- [Task instructions]
Could you set down exactly the lines of the data below, starting at the one that holds "DFT results" and ending at the one that holds "4. tetragonal (P42/nmc)", both included, and only those?
BEGIN Task material
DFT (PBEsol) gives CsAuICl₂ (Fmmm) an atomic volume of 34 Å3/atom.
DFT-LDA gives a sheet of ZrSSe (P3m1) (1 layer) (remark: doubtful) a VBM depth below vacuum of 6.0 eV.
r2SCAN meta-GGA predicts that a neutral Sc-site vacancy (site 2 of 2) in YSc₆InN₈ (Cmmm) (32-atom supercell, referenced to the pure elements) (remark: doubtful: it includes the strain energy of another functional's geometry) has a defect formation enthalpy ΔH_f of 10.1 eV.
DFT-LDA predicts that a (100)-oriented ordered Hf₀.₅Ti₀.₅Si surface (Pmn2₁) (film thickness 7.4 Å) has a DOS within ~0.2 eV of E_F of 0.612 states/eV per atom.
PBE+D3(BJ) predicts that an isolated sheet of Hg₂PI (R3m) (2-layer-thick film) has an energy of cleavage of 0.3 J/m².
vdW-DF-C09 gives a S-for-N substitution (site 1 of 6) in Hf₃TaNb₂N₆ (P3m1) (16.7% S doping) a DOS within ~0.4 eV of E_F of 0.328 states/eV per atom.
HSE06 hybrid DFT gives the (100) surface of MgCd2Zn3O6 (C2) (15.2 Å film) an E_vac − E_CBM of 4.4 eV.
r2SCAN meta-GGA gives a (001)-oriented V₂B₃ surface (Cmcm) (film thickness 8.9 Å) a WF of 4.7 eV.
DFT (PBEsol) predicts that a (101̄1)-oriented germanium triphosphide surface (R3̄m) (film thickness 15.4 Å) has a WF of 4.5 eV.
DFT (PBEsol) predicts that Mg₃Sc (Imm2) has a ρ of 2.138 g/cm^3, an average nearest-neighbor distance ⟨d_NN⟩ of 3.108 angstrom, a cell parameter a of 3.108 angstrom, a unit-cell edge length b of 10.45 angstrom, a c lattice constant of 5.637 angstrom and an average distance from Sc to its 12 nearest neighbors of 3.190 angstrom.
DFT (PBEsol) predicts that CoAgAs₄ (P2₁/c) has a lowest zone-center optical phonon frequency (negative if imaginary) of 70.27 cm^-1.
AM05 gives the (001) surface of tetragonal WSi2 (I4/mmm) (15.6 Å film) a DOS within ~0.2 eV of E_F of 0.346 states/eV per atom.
END Task material
BEGIN Task material
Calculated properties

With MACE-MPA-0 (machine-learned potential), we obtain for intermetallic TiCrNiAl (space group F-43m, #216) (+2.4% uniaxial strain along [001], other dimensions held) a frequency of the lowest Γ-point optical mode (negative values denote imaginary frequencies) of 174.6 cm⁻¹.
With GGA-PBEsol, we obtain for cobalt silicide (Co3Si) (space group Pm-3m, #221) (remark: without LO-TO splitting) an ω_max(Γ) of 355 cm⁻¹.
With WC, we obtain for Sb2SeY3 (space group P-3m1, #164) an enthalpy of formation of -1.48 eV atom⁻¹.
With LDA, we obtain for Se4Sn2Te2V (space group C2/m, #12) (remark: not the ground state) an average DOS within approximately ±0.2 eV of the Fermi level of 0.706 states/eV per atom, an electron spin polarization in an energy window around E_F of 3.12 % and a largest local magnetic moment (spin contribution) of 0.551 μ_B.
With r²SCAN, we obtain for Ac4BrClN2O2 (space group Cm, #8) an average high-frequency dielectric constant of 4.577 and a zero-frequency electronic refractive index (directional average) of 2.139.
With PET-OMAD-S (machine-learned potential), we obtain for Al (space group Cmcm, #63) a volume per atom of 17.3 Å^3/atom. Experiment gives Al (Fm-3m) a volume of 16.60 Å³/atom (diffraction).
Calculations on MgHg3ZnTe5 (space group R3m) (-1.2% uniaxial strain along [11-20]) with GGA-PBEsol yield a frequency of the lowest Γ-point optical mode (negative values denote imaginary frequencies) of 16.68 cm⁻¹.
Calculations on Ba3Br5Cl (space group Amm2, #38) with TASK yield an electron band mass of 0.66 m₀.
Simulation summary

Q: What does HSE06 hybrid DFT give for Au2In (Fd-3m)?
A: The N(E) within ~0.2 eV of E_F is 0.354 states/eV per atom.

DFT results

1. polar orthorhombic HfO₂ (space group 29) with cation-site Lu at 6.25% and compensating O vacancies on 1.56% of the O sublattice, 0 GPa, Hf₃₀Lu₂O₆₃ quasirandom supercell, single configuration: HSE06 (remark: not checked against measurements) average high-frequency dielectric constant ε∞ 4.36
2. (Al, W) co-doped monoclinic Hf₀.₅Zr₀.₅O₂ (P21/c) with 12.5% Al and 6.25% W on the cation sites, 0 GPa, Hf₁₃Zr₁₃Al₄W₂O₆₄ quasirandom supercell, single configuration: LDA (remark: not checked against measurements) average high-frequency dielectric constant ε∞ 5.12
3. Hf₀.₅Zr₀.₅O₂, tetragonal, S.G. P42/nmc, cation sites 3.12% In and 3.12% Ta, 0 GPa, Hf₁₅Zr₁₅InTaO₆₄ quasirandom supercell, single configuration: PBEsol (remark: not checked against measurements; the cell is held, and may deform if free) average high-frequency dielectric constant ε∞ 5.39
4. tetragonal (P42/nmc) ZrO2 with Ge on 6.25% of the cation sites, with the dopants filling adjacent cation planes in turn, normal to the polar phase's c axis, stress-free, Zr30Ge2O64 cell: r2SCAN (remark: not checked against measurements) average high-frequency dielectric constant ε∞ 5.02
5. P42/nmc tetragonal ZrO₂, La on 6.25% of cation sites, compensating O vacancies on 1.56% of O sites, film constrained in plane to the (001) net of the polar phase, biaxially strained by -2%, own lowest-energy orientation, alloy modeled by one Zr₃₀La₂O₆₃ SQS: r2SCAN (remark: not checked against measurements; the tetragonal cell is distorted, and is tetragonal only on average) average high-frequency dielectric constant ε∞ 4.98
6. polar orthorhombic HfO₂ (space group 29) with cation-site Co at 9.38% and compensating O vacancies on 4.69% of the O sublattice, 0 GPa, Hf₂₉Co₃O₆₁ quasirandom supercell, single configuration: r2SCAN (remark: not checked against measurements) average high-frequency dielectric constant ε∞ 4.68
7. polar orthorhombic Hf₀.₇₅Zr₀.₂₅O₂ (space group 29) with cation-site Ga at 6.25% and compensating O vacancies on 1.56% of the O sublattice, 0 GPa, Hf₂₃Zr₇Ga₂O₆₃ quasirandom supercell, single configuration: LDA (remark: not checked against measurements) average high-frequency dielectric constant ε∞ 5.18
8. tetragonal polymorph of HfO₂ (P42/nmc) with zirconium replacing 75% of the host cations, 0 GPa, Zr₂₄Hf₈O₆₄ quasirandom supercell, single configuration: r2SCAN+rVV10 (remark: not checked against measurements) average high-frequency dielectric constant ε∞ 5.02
END Task material
- [Answer]
DFT results

1. polar orthorhombic HfO₂ (space group 29) with cation-site Lu at 6.25% and compensating O vacancies on 1.56% of the O sublattice, 0 GPa, Hf₃₀Lu₂O₆₃ quasirandom supercell, single configuration: HSE06 (remark: not checked against measurements) average high-frequency dielectric constant ε∞ 4.36
2. (Al, W) co-doped monoclinic Hf₀.₅Zr₀.₅O₂ (P21/c) with 12.5% Al and 6.25% W on the cation sites, 0 GPa, Hf₁₃Zr₁₃Al₄W₂O₆₄ quasirandom supercell, single configuration: LDA (remark: not checked against measurements) average high-frequency dielectric constant ε∞ 5.12
3. Hf₀.₅Zr₀.₅O₂, tetragonal, S.G. P42/nmc, cation sites 3.12% In and 3.12% Ta, 0 GPa, Hf₁₅Zr₁₅InTaO₆₄ quasirandom supercell, single configuration: PBEsol (remark: not checked against measurements; the cell is held, and may deform if free) average high-frequency dielectric constant ε∞ 5.39
4. tetragonal (P42/nmc) ZrO2 with Ge on 6.25% of the cation sites, with the dopants filling adjacent cation planes in turn, normal to the polar phase's c axis, stress-free, Zr30Ge2O64 cell: r2SCAN (remark: not checked against measurements) average high-frequency dielectric constant ε∞ 5.02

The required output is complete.